Famed for its namesake line of jellies, Smucker (ticker: SJM) is facing challenging problems in the grocery aisle.

Changing consumer tastes have some shoppers looking for fresher fare at the likes of Trader Joe’s and Whole Foods Market (WFM), while others are scouring discount stores in search of rock-bottom prices. Either way, it’s a pickle for the company that makes Folgers coffee, Pillsbury cake mixes and Jif peanut butter.

Expect more uncertainty if Amazon.com’s (AMZN) $13.2 billion deal for Whole Foods goes through. All this helps explain why Smucker shares have fallen by more than 25% in the past year. But it doesn’t justify the severity of the selloff.

Is it time to nibble? We think so. In fact, we recommend a hearty bite.

Fetching a forward price-to-earnings multiple of less than 14.4 times earnings, Smucker trades at a 19% discount to its historical average. Moreover the stock, at $114.45, offers a market-beating 2.6% dividend yield.

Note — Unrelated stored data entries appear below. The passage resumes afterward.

{"formula": "Cl6 H1 Ru1", "sg": "C2/m, No. 12", "case": "at 2 GPa", "xc": "SCAN", "magnetic moment [μ_B/atom]": 0.0}
{"formula": "Mn1 Pb2", "sg": "I4/mcm, No. 140", "case": "+3% shear strain between [110] and [001]", "xc": "LDA", "magnetic moment [μ_B/atom]": 0.0}
{"formula": "Fe1 Mn2 Pd1", "sg": "Pmm2, No. 25", "case": "at 4 GPa", "xc": "PBEsol", "remark": "doubtful", "magnetic moment [μ_B/atom]": 0.3}
{"formula": "Co1 Fe1 Re1", "sg": "P3m1, No. 156", "xc": "r²SCAN", "magnetic moment [μ_B/atom]": 1.5}
{"formula": "Ti2CoGa3", "sg": "P4/mmm", "xc": "PBEsol", "magnetic moment [μ_B/atom]": 0.1}
{"formula": "SrCuO6I", "sg": "P312", "case": "-0.75% uniaxial strain along [1-100]", "xc": "r²SCAN", "remark": "doubtful: two programs disagree under PBEsol", "magnetic moment [μ_B/atom]": 0.2}
{"formula": "HfRhCo4", "sg": "F-43m", "case": "on the lattice of NbRhCo4", "xc": "r²SCAN+rVV10", "magnetic moment [μ_B/atom]": 1.2}
{"formula": "Co1 Fe1 Si1 Ti1", "sg": "F-43m, No. 216", "case": "+1.5% biaxial strain in the (001) plane", "observed": "unstrained Co1 Fe1 Si1 Ti1 (F-43m): saturation moment per atom = 0.3108 μB (magnetometry)", "xc": "HSE06", "magnetic moment [μ_B/atom]": 0.2}
{"formula": "Ca3 O4 V1", "sg": "Cmmm, No. 65", "xc": "MS2", "remark": "not the ground state", "magnetic moment [μ_B/atom]": 0.4}
{"formula": "Au2 Cr1", "sg": "P63/mmc, No. 194", "xc": "HSE06", "remark": "not the ground state", "magnetic moment [μ_B/atom]": 1.5}
{"formula": "VRuCuZn", "sg": "F-43m", "xc": "r²SCAN", "magnetic moment [μ_B/atom]": 0.3}
{"formula": "Mn1 Se4 Sn1 Tl2", "sg": "I-42m, No. 121", "case": "on the lattice of Tl2MnSnTe4", "xc": "r²SCAN", "magnetic moment [μ_B/atom]": 0.0}
{"formula": "Fe2 Mg1 Pb2 S5", "sg": "R3m, No. 160", "xc": "PBEsol", "magnetic moment [μ_B/atom]": 0.8}
{"formula": "Cr1 Cu1 Te4", "sg": "P2/m, No. 10", "xc": "LDA", "magnetic moment [μ_B/atom]": 0.4}
{"formula": "CmCo2", "sg": "Fd-3m, No. 227", "xc": "optB86b-vdW", "remark": "not the ground state; doubtful: the run may have ended in a false, metastable or unconverged electronic or spin state", "magnetic moment [μ_B/atom]": 0.0}
{"formula": "Cl2 Mn1 O2 Sr2", "sg": "I4/mmm, No. 139", "case": "+1.6% uniaxial strain along [001]", "xc": "HSE06", "magnetic moment [μ_B/atom]": 0.7}
{"formula": "ordered MnFeHf0.5Zr0.5Si2", "sg": "C222, No. 21", "xc": "HSE06", "magnetic moment [μ_B/atom]": 1.2}
{"formula": "Co1 Mo1 Pt2", "sg": "Cmcm, No. 63", "xc": "HISS", "magnetic moment [μ_B/atom]": 0.8}
{"formula": "Co3 Mo1", "sg": "Pmmn, No. 59", "xc": "r²SCAN", "magnetic moment [μ_B/atom]": 0.5}
{"formula": "1T-vanadium diselenide", "sg": "P-3m1, No. 164", "xc": "vdW-DF-cx", "magnetic moment [μ_B/atom]": 0.2}
{"formula": "NiSnF6", "sg": "R-3", "case": "at 10 GPa", "xc": "MS-PBEl", "magnetic moment [μ_B/atom]": 0.2}
{"formula": "F6 In2 Mn1 Zn1", "sg": "Fm-3m, No. 225", "xc": "rev-vdW-DF2", "magnetic moment [μ_B/atom]": 0.5}
{"formula": "D019 Fe3Sn", "sg": "P63/mmc", "case": "-2.4% biaxial strain in the (0001) plane", "observed": "Fe3Sn (P63/mmc): net moment = 1.7 μB/atom (at 2 K, by SQUID magnetometry, on a single crystal)", "xc": "PBEsol", "magnetic moment [μ_B/atom]": 1.6}
{"formula": "Cr1 F6 Mg1", "sg": "R-3, No. 148", "xc": "vdW-DF-cx", "magnetic moment [μ_B/atom]": 0.2}
{"formula": "cesium hexafluorocobaltate(IV) (Cs2CoF6)", "sg": "Fm-3m, No. 225", "xc": "LDA+U", "magnetic moment [μ_B/atom]": 0.6}
{"formula": "Sr6AlFeO2", "sg": "Fm-3m", "case": "-0.5% uniaxial strain along [111]", "xc": "optB88-vdW+U", "magnetic moment [μ_B/atom]": 0.2}
{"formula": "Ba1 Mn1 O6 Sr1 W1", "sg": "F-43m, No. 216", "xc": "PBEsol+U+SOC", "magnetic moment [μ_B/atom]": 0.5}
{"formula": "Ga1 Mn1", "sg": "Cmcm, No. 63", "case": "+1.2% shear strain between [100] and [010]", "xc": "r²SCAN+rVV10", "magnetic moment [μ_B/atom]": 1.7}
{"formula": "MnSc2S2Se2", "sg": "P1", "xc": "BEEF-vdW", "magnetic moment [μ_B/atom]": 0.7}
{"formula": "Al1 Ni7", "sg": "I4/mmm, No. 139", "case": "+1.5% biaxial strain in the (100) plane", "xc": "MS-B86bl", "magnetic moment [μ_B/atom]": 0.5}
{"formula": "Co1 Ni1 Pt2", "sg": "P2/m, No. 10", "xc": "WC", "magnetic moment [μ_B/atom]": 0.8}
{"formula": "Bi2 Br1 O4 Tm1", "sg": "P4/mmm, No. 123", "case": "-1.5% biaxial strain in the (001) plane", "xc": "r²SCAN", "magnetic moment [μ_B/atom]": 0.2}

Tuesday morning, Hilliard Lyons analyst Jeffrey Thomison upgraded Smucker from Neutral to Long-term Buy, arguing that the valuation had fallen to attractive levels. Over the next two years, he sees the stock rising almost 22% to $140 a share as earnings growth accelerates. Thomison says Smucker is in a “relatively competitive position with its strong, leading portfolio of brands.”